■ INSTRUCTIONS TO FOLLOW ■
Check these three statements against the biographical entry below and mark each one yes if it agrees or no if it does not, quoting the exact words that decide it. 1. The Ph.D. was earned at McGill University in 1972. 2. The post of instructor at Dawson College began in 1991. 3. Tennis is listed among the hobbies and other interests.

■ PASSAGE FOR REVIEW ■
Born June 18, 1945, in Vancouver, British Columbia, Canada; son of John Robert (a teacher, journalist, and industrial relations manager) and Margaret (a teacher; maiden name, Reid) Harrison; married, 1965; children: two. Ethnicity: "Scots-English." Education: University of British Columbia, B.A., 1967; University of California, Berkeley, M.A., 1968; McGill University, Ph.D., 1972. Hobbies and other interests: Travel, cross-country skiing, basketball, tennis.

ADDRESSES:

Home—Hornby Island, British Columbia, Canada. Office—Department of English, Malaspina University College, 900 Fifth St., Nanaimo, British Columbia, Canada V9R 5S5. Agent—Ursula Vaira, Box 416, Lantzville, British Columbia V0R 2H0, Canada. E-mail—[email protected].

CAREER:

Dawson College, Montreal, Quebec, Canada, instructor, 1971-91; Malaspina University College, Nanaimo, British Columbia, Canada, instructor in creative writing and English, 1991—.

MEMBER:

Modern Language Association, Writers Union of Canada.

■ DATASET RECORDS ■
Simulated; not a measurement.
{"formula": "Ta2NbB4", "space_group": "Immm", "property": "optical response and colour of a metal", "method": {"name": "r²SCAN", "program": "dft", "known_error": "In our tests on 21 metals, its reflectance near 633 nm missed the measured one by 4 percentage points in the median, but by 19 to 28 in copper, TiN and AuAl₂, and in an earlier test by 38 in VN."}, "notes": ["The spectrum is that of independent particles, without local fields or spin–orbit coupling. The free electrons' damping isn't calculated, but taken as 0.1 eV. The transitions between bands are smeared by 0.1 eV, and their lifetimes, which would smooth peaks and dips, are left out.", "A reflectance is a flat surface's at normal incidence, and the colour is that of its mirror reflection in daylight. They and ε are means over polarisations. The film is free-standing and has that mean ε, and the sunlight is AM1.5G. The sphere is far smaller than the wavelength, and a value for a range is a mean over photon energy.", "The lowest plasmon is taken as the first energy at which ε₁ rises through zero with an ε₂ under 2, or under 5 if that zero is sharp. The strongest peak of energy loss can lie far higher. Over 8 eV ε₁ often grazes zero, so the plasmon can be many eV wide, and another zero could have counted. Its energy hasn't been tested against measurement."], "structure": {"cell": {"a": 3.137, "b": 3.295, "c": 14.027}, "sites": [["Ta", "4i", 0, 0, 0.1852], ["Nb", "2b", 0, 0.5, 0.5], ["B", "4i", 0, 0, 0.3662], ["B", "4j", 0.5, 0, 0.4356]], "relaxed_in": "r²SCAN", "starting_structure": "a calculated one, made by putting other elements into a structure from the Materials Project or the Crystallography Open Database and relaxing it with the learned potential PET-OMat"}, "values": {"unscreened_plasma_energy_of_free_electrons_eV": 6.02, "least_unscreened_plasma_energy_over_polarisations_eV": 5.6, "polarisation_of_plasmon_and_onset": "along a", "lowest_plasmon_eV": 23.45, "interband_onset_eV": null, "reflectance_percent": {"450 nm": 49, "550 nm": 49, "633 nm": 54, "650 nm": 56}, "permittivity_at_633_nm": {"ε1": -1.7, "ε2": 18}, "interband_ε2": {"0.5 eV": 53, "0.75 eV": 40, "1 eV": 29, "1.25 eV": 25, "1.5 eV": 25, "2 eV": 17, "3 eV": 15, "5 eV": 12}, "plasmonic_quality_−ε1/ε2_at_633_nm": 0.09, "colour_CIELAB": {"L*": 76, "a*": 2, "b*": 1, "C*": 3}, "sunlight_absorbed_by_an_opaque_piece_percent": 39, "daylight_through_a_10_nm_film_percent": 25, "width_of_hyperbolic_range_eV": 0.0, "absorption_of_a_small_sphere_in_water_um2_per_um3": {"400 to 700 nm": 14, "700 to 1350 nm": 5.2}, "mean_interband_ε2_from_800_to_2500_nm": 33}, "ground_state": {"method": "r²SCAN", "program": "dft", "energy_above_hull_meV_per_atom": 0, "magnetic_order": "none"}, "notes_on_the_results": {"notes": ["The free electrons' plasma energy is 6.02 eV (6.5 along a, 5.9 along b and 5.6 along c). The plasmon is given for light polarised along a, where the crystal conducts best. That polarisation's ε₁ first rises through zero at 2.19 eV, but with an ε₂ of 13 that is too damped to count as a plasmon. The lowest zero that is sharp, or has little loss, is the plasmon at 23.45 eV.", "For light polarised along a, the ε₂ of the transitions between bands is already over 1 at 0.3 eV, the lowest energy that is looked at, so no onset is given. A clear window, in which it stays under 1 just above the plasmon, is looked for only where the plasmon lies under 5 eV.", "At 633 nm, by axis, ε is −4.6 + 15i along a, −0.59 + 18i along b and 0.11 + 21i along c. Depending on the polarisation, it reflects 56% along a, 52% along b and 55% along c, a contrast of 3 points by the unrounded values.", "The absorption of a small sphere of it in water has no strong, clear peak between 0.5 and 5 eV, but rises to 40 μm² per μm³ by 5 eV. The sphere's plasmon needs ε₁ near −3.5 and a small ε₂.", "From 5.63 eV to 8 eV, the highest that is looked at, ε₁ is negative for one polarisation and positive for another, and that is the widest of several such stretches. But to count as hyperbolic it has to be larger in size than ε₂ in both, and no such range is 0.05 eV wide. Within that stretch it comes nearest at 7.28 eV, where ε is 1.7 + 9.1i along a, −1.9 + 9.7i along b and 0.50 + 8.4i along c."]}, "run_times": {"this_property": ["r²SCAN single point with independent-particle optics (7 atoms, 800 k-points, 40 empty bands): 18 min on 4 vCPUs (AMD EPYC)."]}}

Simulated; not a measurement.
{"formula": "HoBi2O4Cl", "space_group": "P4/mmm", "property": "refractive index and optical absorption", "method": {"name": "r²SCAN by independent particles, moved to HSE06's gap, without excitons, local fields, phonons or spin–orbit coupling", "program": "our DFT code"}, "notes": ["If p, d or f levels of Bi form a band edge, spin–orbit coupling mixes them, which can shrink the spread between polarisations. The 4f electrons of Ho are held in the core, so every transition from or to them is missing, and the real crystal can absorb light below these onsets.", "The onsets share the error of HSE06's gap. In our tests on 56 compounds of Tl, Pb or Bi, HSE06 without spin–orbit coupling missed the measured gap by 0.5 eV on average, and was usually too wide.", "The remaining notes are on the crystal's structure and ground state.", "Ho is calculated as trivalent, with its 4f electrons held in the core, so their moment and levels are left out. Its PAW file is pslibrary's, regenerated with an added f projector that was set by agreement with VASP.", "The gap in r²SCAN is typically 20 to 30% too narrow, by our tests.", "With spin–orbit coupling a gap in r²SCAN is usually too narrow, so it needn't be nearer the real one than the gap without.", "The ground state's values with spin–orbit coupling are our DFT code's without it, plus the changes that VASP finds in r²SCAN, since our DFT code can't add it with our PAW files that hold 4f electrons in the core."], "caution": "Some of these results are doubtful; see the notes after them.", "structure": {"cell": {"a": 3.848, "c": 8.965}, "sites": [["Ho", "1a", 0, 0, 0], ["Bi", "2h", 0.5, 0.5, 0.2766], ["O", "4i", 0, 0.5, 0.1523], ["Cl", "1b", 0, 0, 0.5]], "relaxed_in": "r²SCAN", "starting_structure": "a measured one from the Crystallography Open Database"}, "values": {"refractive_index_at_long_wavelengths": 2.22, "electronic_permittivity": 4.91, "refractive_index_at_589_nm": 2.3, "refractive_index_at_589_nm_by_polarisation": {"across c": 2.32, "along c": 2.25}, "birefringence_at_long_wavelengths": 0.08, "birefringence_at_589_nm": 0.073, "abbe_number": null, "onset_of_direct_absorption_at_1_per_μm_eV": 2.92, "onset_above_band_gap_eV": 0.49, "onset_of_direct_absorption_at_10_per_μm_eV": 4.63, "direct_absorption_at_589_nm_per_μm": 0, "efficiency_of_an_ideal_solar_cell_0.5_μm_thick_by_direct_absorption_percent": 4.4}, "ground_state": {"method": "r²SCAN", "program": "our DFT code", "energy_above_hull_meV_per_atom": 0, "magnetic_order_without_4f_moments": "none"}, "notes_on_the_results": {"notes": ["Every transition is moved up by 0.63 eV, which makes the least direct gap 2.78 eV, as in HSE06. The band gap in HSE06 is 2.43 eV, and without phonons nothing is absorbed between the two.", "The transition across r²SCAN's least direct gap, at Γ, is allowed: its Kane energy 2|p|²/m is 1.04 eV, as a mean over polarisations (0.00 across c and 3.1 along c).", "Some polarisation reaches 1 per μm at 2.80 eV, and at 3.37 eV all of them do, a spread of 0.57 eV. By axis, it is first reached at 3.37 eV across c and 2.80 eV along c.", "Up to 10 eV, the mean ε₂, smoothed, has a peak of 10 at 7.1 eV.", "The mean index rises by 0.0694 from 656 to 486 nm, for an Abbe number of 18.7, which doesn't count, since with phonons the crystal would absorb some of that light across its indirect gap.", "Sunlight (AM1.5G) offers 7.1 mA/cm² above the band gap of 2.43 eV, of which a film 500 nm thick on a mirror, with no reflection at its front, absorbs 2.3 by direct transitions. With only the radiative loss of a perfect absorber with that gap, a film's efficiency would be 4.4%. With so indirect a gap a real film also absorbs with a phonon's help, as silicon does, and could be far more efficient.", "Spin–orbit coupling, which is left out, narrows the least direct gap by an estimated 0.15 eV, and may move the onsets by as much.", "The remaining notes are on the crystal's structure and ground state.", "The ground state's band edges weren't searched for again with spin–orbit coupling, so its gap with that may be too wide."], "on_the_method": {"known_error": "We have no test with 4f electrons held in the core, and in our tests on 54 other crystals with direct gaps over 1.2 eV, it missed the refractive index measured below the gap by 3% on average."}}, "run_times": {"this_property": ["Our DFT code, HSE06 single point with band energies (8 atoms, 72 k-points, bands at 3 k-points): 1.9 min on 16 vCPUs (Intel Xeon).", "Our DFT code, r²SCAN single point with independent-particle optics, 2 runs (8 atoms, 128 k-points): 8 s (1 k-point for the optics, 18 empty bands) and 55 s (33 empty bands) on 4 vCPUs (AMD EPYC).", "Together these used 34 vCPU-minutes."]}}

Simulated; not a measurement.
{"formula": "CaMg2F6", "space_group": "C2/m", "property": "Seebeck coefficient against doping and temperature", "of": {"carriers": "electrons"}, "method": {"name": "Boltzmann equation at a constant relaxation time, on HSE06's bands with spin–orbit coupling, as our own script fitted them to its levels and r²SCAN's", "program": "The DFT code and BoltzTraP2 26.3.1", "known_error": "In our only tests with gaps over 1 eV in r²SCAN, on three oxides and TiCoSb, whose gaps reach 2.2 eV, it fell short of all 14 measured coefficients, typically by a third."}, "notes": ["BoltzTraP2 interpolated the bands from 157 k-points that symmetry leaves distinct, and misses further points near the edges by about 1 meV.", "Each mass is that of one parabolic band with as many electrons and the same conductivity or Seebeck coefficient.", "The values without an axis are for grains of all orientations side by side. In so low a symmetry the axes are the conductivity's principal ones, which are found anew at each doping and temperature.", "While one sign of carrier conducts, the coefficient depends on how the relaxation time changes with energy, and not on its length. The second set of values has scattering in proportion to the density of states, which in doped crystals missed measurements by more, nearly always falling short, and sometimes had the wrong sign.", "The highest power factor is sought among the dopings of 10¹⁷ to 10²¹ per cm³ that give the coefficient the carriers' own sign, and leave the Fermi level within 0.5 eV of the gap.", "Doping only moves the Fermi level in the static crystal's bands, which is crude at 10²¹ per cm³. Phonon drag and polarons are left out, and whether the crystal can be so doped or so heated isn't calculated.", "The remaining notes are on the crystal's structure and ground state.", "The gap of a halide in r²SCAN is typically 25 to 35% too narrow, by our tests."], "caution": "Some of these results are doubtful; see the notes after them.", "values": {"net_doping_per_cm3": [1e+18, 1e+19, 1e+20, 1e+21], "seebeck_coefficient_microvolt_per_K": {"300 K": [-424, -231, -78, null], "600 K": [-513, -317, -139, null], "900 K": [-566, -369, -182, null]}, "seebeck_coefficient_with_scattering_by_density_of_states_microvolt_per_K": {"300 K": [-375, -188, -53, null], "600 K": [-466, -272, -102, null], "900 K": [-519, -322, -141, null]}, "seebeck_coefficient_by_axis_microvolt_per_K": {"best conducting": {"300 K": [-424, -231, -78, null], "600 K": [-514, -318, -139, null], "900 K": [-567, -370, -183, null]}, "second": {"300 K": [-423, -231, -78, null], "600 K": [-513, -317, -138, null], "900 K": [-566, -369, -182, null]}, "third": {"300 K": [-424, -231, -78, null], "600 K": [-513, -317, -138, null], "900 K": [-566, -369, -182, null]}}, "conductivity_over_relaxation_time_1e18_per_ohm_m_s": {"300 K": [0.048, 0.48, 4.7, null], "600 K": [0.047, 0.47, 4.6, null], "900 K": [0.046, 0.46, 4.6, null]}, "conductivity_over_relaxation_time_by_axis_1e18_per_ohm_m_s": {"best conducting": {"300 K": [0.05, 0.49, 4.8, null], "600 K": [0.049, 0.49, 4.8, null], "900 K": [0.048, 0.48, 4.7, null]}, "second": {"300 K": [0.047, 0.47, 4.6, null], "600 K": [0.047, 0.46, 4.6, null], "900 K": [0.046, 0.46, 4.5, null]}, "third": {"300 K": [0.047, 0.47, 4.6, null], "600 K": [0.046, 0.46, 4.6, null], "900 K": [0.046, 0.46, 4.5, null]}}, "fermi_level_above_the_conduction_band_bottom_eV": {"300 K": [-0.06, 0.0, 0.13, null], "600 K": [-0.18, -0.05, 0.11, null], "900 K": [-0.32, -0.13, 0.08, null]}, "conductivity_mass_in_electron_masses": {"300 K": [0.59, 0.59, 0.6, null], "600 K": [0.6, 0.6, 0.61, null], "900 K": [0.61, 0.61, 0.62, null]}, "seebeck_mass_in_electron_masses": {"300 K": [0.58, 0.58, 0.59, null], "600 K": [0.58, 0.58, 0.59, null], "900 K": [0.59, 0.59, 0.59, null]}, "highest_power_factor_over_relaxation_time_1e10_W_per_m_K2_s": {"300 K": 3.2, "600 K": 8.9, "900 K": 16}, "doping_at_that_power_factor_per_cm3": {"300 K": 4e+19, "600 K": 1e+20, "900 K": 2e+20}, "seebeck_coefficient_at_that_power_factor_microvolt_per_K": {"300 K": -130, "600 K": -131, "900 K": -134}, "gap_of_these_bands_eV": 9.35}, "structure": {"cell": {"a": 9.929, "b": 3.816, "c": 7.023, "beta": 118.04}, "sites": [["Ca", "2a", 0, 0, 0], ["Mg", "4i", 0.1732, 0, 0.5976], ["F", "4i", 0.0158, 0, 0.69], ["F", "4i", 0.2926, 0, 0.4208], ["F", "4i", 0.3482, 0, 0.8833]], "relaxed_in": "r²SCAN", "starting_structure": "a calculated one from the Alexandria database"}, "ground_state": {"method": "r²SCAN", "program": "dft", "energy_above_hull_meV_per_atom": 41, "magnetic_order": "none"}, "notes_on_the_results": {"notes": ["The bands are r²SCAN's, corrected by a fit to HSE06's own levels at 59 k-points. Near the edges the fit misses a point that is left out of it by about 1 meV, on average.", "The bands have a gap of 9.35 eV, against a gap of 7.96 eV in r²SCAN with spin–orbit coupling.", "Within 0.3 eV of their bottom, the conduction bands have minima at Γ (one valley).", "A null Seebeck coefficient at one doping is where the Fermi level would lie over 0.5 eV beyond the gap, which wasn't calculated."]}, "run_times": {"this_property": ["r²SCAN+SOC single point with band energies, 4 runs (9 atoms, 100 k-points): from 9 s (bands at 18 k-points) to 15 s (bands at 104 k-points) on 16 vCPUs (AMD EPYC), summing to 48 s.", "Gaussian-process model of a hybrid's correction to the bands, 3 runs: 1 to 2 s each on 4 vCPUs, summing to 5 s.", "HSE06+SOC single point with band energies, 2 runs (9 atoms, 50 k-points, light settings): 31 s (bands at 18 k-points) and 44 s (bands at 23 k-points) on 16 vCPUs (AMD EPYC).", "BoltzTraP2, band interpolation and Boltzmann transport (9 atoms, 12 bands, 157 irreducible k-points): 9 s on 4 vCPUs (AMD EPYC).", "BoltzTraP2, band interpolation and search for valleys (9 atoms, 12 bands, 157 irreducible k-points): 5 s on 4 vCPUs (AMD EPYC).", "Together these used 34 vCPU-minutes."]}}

■ OUTPUT OF THE TASK ■
1. Yes: "McGill University, Ph.D., 1972"
2. No: "Dawson College, Montreal, Quebec, Canada, instructor, 1971-91"
3. Yes: "Hobbies and other interests: Travel, cross-country skiing, basketball, tennis."